The goal of this week's lab is to obtain some practice working with Hidden
Markov Models and also analyzing its performance. This lab will not be graded
but will important practice for the Final exam. Solution Set is available
here.
Problem Set
Above is an example HMM that we used in class. Use this HMM for the following
questions:
- Apply the forward algorithm to infer the probability of observing the
sequence AGTT. Show each step of the recursion by filling a
2D matrix of forward probabilities f_k(i). Compute the
backward probability as well showing your steps and the resulting backward
matrix, b_k(i)
- Infer the most likely path through the states of the HMM for the sequence
TATA. Again, show the steps of your algorithm. Your answer should
indicate the optimal path as well as the probability of that path.
For the following set of questions, consider the following problem. Assume
you have three boxes, each containing a certain number of apples and oranges.

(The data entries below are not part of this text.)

Computed values

transition-state theory on rev-vdW-DF2//r2SCAN+rVV10 run on clean (111) surface of copper, reaction CoCp2 → Co(C5H5)* + C5H5* (CoCp2 = bis(cyclopentadienyl)cobalt) at a full inhibitor layer of butanethiol (bound by BuSH → C4H9S* + ½ H2; 6.1 per nm²), less one molecule per cell,, 1.48 nm² supercell, gas pressure 10 Pa (remark: not checked against measurements; a surface atom is drawn up, over an unknown barrier; from a constrained structure, not a true saddle; the final products' energy is unknown; with estimated vibrations) finished: log10 of the net rate per site in s⁻¹ at 150 °C, for this reaction in the absence of competing ones = -42.7, log10 of the net rate per site in s⁻¹ at 250 °C, for this reaction in the absence of competing ones = -34.5, log10 of the net rate per site in s⁻¹ at 350 °C, for this reaction in the absence of competing ones = -28.9
RPBE-D3(0) on r2SCAN+rVV10 geometries run on one Br atom on free-standing graphene with a six-atom hole (one ring) whose 6 rim atoms are replaced by O, where it lands finished: total spin magnetic moment = 1 Bohr magnetons
DD-PBE0 on HSE06 geometries run on diamond (carbon), As-vacancy complex, charge +1, spin 1, about D3d symmetry, nucleus: As with 6 C at 2.02 Å, part of the defect, 2.02 Å from the atom with the most spin finished: ⁷⁵As nuclear quadrupole coupling constant = 57.2 MHz, net spin within the atom's Voronoi cell = -0.011 electrons
PBE0-D3(BJ)/SMD//B3LYP-D4 run on aqueous cleavage of the Si-O bond of Si(OH)3-OAs(OH)2 (a cluster model of arsenic-doped oxide) by HF with H3O⁺, 3 extra explicit H2O, [preassociated etchant] = 1 M, associative mechanism (remark: this method missed its lab check) finished: Gibbs free energy of the fourth transition state (Si-O bond cleavage) relative to the separated reactants at 25 °C = 24.8 kJ/mol, G_rel of the product complex (25 °C, reference: infinitely separated reactants) = -14.4 kJ/mol
ωB97M-V//ωB97X-D3(BJ) run on the gas-phase dissociative ionization e⁻ + Ni(EtCp)2 → Ni(EtCp) + EtCp⁺ + 2 e⁻ (remark: not checked against measurements; a ground state's spin is unsure) finished: thermodynamic threshold energy at 0 K = 11.38 eV
r2SCAN meta-GGA run on amorphous InGaZnO4 of low density (5.53 g/cm³), 16 O atoms (those within 4 Å of the defect) at an O vacancy holding two H (charge 0; as two H on metals; the missing O was bonded to 2 In and 2 Zn; nearest metals In at 2.0 Å, Zn at 2.2 Å, In at 2.3 Å, Zn at 2.5 Å and Zn at 3.5 Å) (remark: not checked against measurements; a learned potential made the glass) finished: mean O 1s ΔBE (initial state, same atoms, defective minus defect-free) = -0.04 eV
LAK on r2SCAN geometries run on SiGe (F-43m) with Bi on 1.56% of the Ge sites (3.7×10²⁰ cm⁻³), ordered alloy, periodic array of neutral dopants, at the undoped r2SCAN lattice, no spin-orbit coupling (remark: not checked against measurements) finished: Fermi energy measured from the bottom of the conduction band = 0.116 eV
harmonic transition-state theory on rev-vdW-DF2 run on Ir(acac)3* → Ir(acac)2* + acac* on O-precovered Ir(111) (5.0 O/nm²), 1.61 nm² cell, acac: acetylacetonate (remark: this method missed its lab check on clean surfaces' barriers; any barrier to entering the layer is left out; DFT didn't follow the whole path; may be too fast, as any rise to the separated fragments isn't counted) finished: log10 of the unblocked reaction probability per gas-surface encounter at 300 °C (no blocking by the layer) = -5.0
ωB97M-V//ωB97X-D3(BJ) run on the gas-phase ion-pair formation e⁻ + MoCp(CO)2(NO) → MoCp(CO)2⁺ + NO⁻ + e⁻ (remark: not checked against measurements; far from the other functionals; a ground state's spin is unsure) finished: thermodynamic threshold energy at 0 K = 9.76 eV
PBEsol on HSE06 geometries run on HfO₂/nitrided SiO₂ bilayer on a (001)-oriented silicon substrate, Si dangling bond (backed by two Si and one O) (charge -1; at the Si/SiO2 interface at the channel's lower face; nearest its centre are Si at 0.0 Å, O at 1.7 Å and Si at 2.4 Å) in a stack (remark: atoms' shifts narrowly missed their lab check; one small model of the interface) finished: defect-induced Si 2p BE shift in the initial-state approximation (one atom, 3.8 Å from the defect center) = -0.37 eV, defect-induced O 1s BE shift in the initial-state approximation (one atom, 3.9 Å from the defect center) = -0.24 eV, initial-state contribution to the defect-induced Si 2p binding-energy shift ΔE_B, averaged over 2 atoms at a distance of 4.0 Å from the defect center = -0.34 eV, defect-induced O 1s BE shift in the initial-state approximation (one atom, 4.0 Å from the defect center) = -0.19 eV, change in O 1s binding energy on introducing the defect (initial-state model, 3-atom average for the lower-valued of 2 kinds of site 4.1 Å from the defect centre) = -0.31 eV, initial-state O 1s core-level shift (CLS) in binding energy due to the defect for a single atom at 4.1 Å from its centre (higher in value of 2 inequivalent sites there) = -0.15 eV
r2SCAN+rVV10 run on N₂O adsorbed on the hydroxylated (101̄0) surface of wurtzite ZnO carrying 3.0 terminal OH, 3.0 bridging OH and 3.0 H₂O per nm², adsorbed without dissociation, 0.75/nm² finished: minimum nonbonded N(ads)···Zn(surf) distance = 3.32 Å, maximum adsorption-induced N–O bond length change = -0.003 Å, largest change in N-N bond length on adsorption = 0.000 Å
r2SCAN on HSE06 geometries run on elemental silicon, complex of a substitutional In atom and a native Si interstitial, spin-1/2 center with charge 0, near-Cs symmetry (remark: probably depends on the cell's size) finished: total spin population on the In atoms = 0.03 electrons, total spin population on the Si atoms = 0.97 electrons
ωB97M-V//ωB97X-D3(BJ) run on gas-phase ligand exchange between NbI₅ and Al(CH₃)₃ to form Nb(CH₃)I₄ and Al(CH₃)₂I (remark: not checked against measurements) finished: Δ_rH(298 K) = -44.1 kJ/mol, Gibbs free energy of reaction at 100 °C and 1 bar = -49.6 kJ/mol, Gibbs free energy of reaction at 200 °C and 1 bar = -51.5 kJ/mol, Gibbs free energy of reaction at 300 °C and 1 bar = -53.4 kJ/mol, Gibbs free energy of reaction at 400 °C and 1 bar = -55.5 kJ/mol
RPBE//rev-vdW-DF2 run on the reaction Nb(CH2)(CH3)2Cl2* → Nb(CH3)2Cl2* + CH2* on Si-terminated NbSi2(10-12) (remark: this method puts whole depositions too far uphill; a bond is so stretched that an adsorbate may be little more than its pieces; the surface itself rearranges) finished: energy change of the surface reaction, each species adsorbed on its own = -0.30 eV
HSE06 ΔSCF on r2SCAN+rVV10 geometries run on OH-terminated amorphous SiO₂ (4.1 OH nm⁻²), F atom (bonded to B; accepting 2 H bonds from O) of intact adsorbed BF3, surface coverage 0.69 nm⁻² (remark: its lab check passed, but had no case like this; one small patch, and a learned potential made the glass; the surface is metastable, as it has a lower form; at best metastable, as a reacted form is lower) finished: F 1s binding energy (referenced to the vacuum level of the adsorbate-free surface, calibrated to one measured line) = 692.37 eV
harmonic transition-state theory on RPBE//rev-vdW-DF2 run on CH₃CH₂I(ads) → CH₂CH₂I(ads) + H(ads) on the Rh(111) surface (remark: a reactant or product has no intact minimum; further bonds break past the saddle) finished: log10 of the rate constant of the forward reaction in s⁻¹ at 200 °C = 11.1, log10 of the rate constant of the forward reaction in s⁻¹ at 300 °C = 11.4, log10 of the rate constant of the forward reaction in s⁻¹ at 400 °C = 11.7, log10 of the reactive sticking probability at 300 °C = -2.4
PBE0-D3(BJ) run on gaseous TaMeF4 finished: Ta-L bond length (L bound through C) = 2.119 Å, d_min(Ta-F), central atom to ligand = 1.850 Å, r_max(Ta–F), central atom to ligand = 1.876 Å, IAO net atomic charge on the central tantalum atom = 2.10 e, q_Bader(Ta), central atom = 3.03 e
scalar-relativistic LDA run on indium–gold neutral-atom pair in isolation, lowest state identified, atoms colliding head-on, vs. initial relative kinetic energy (remark: not checked against measurements) finished: minimum internuclear distance at a collision energy of 1000 eV = 0.757 Å, minimum internuclear distance at a collision energy of 3000 eV = 0.557 Å
a collision-limit estimate on PBE0-D3(BJ) run on gas-phase reaction CoCl2(PMe3) → CoCl2 + PMe3 (remark: not checked against measurements; a ground state's spin is unsure) finished: log₁₀ of the upper-bound high-pressure-limit rate coefficient in s⁻¹ at 200 °C = 2.1, log₁₀ of the upper-bound high-pressure-limit rate coefficient in s⁻¹ at 300 °C = 4.6, log₁₀ of the upper-bound high-pressure-limit rate coefficient in s⁻¹ at 400 °C = 6.5
r2SCAN meta-GGA run on amorphous In2O3, O atom (bonded to 4 In; 3.91 Å from the defect) at interstitial H (charge -1; as H on metal; nearest metals In at 1.9 Å, In at 1.9 Å, In at 2.7 Å, In at 2.7 Å and In at 3.4 Å) (remark: such values missed their lab check; a learned potential made the glass; usually not the lowest form at this charge; includes a lasting rearrangement of the glass) finished: oxygen-17 quadrupolar coupling C_Q = -1.50 MHz, EFG asymmetry parameter η = 0.43
r2SCAN+rVV10 run on amorphous Si₂N₂O surface carrying 1.7 × 10¹⁴ NH₂, 3.4 × 10¹⁴ OH and 3.4 × 10¹⁴ NH per cm², band of the bend of OH bonded to Si (mixed with the antisymmetric Si-N stretch of NH bonded to two Si; the 2nd highest in wavenumber of 3 such; one mode per cell), 1.2 nm² surface cell (remark: one small patch, and a learned potential made the glass) finished: relative contribution of the named vibration to the band = 53 %
r2SCAN-D4//ωB97X-D3(BJ) run on the gas-phase dissociative electron attachment e⁻ + Ru(acac)2(CO)2 → Ru(acac)2(CO)⁻ + CO, acac: acetylacetonato (remark: not checked against measurements) finished: thermodynamic threshold energy at 0 K = 0.86 eV
r2SCAN on HSE06 geometries run on 4H-carborundum [P6₃mc], B on the C site, 4H polytype, charge 0, spin 1/2, on the quasi-cubic site of C, about C1 symmetry, nucleus: C with 4 Si at 1.87 to 1.90 Å, 3.15 Å from the atom with the most spin finished: net spin within the atom's Voronoi cell = 0.024 electrons
ωB97M-V//ωB97X-D3(BJ) run on gas-phase dissociation Zn(MeCp)⁺ → Zn + MeCp⁺ (remark: not checked against measurements; unsure, as CCSD(T) disagrees; a ground state's spin is unsure) finished: dissociation energy (T = 0 K) = 1.19 eV
ωB97M-V//ωB97X-D3(BJ) run on gaseous ScMe2(OH), name: hydroxodimethylscandium finished: C 2p contribution to the orbital from which the electron is removed in vertical ionisation = 76 %, Sc 3d contribution to the orbital from which the electron is removed in vertical ionisation = 7 %, C 2s contribution to the orbital from which the electron is removed in vertical ionisation = 5 %, fraction of the vertically ionized orbital outside the occupied free-atom shells = 4 %, root-mean-square orbital radius r_rms of the electron removed by vertical ionization = 2.0 Å
DFT (PBEsol) run on Ni vacancy on Al-terminated D513 Ni2Al3(0001), ideal bulk truncation, energetically most favorable termination (remark: not checked against measurements; this ideal face wouldn't be stable in equilibrium) finished: E_f,eff (300 °C, stoichiometric bulk reference) = 0.41 eV
rev-vdW-DF2//r2SCAN+rVV10 run on clean (110) surface of tungsten, (cyclopentadienyl)tris(dimethylamido)hafnium adsorbed on a full inhibitor layer of isopropanol (bound by iPrOH → C3H7O* + ½ H2; 4.0 per nm²), surface cell area 1.48 nm² (remark: not checked against measurements) finished: molecular adsorption energy, E(surface + molecule) − E(surface) − E(molecule) = -0.66 eV
LAK on r2SCAN geometries run on amorphous InGaZnO_x (In/Ga/Zn molar ratio 3/2/1), hydroxyl's O at interstitial H (charge +1) (remark: such values missed their lab check; a learned potential made the glass; some sites include a lasting rearrangement of the glass) finished: ¹⁷O C_Q magnitude (mean of 8 sites) = 5.85 MHz, minimum magnitude of the ¹⁷O quadrupolar coupling constant C_Q over 8 sites = 5.06 MHz, unsigned ¹⁷O QCC (C_Q), max. over 8 sites = 6.81 MHz, 1σ variation over 8 sites in the unsigned ¹⁷O NMR quadrupolar coupling C_Q = 0.69 MHz
RPBE run on a regular Ga-O bond near the interface of amorphous Al2O3 on amorphous In3GaZn2O8, 0.4 Å into the amorphous Al2O3 from interface 1, total charge 0, reaction: Ga-O + H2O → Ga-OH + H-O (remark: one path at one site in one model; may include a change elsewhere in the stack; not checked against measurements) finished: activation energy of the forward reaction = 1.02 eV
rev-vdW-DF2 run on SiH₂Cl/MoSi₂(110) (tetragonal phase, Mo/Si-terminated) finished: net charge of the adsorbed species by Bader analysis = -0.33 e, work function change upon adsorption at one adsorbate per 1.25 nm² = 0.31 eV, maximum harmonic vibrational wavenumber of the adsorbate = 2146 1/cm
r2SCAN+rVV10 run on Ge-doped monoclinic Hf₀.₅Zr₀.₅O₂ (P21/c) with 6.25% of cation sites substituted, on a (111) polar-phase template at -2% epitaxial strain, in its own energetically favored orientation, one Hf₁₅Zr₁₅Ge₂O₆₄ quasirandom configuration (remark: the monoclinic phase is strongly distorted) finished: ECN(Ge) = 5.4, mean Ge bond length = 1.898 Å, ECN(Hf) = 6.3, mean Hf bond length = 2.110 Å, ECN(Zr) = 6.2, mean Zr bond length = 2.115 Å
DFT (PBEsol) run on germanium [Fd3̄m], ordered alloy formed by replacing 1 out of every 2 Ge atoms with Sn, neutral GeSn supercell, space group F4̄3m finished: average cell edge a reduced to the host unit cell = 6.115 Å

At any point in time, you select a box at random, and then an fruit from
that box (i.e., an apple or orange) and record your finding (A for
apple and O for orange).
You immediately replace the fruit so that the total number of
apples and oranges stays the same over time, and repeat the process.
Unfortunately, you forgot to write down the boxes you chose and simply
have an account of apples and oranges. Assume
the following quantity of fruits:
- Box 1: 2 apples, 2 oranges
- Box 2: 3 apples, 1 orange
- Box 3: 1 apple, 3 oranges
- Draw a hidden Markov model to represent this problem. Show a state diagram
in addition to two-dimensional parameter arrays
a (for transitions) and e (for emission probabilities).
- Compute the probability of seeing box sequence π = (1,1,3,3,2)
and fruit sequence x = (A,A,O,O,A). Show your work.
- Compute the optimal set of boxes corresponding to the fruit sequence given
in the previous problem (i.e., π*). That is, which box was each piece of fruit most
likely to be selected from?
- How much better is your path than that given in Problem 4? Compute this
value by using a log-odds ratio; that is:
P(π*|x)
log ----------
P(π_4|x)
where the denominator is using the path from problem 4.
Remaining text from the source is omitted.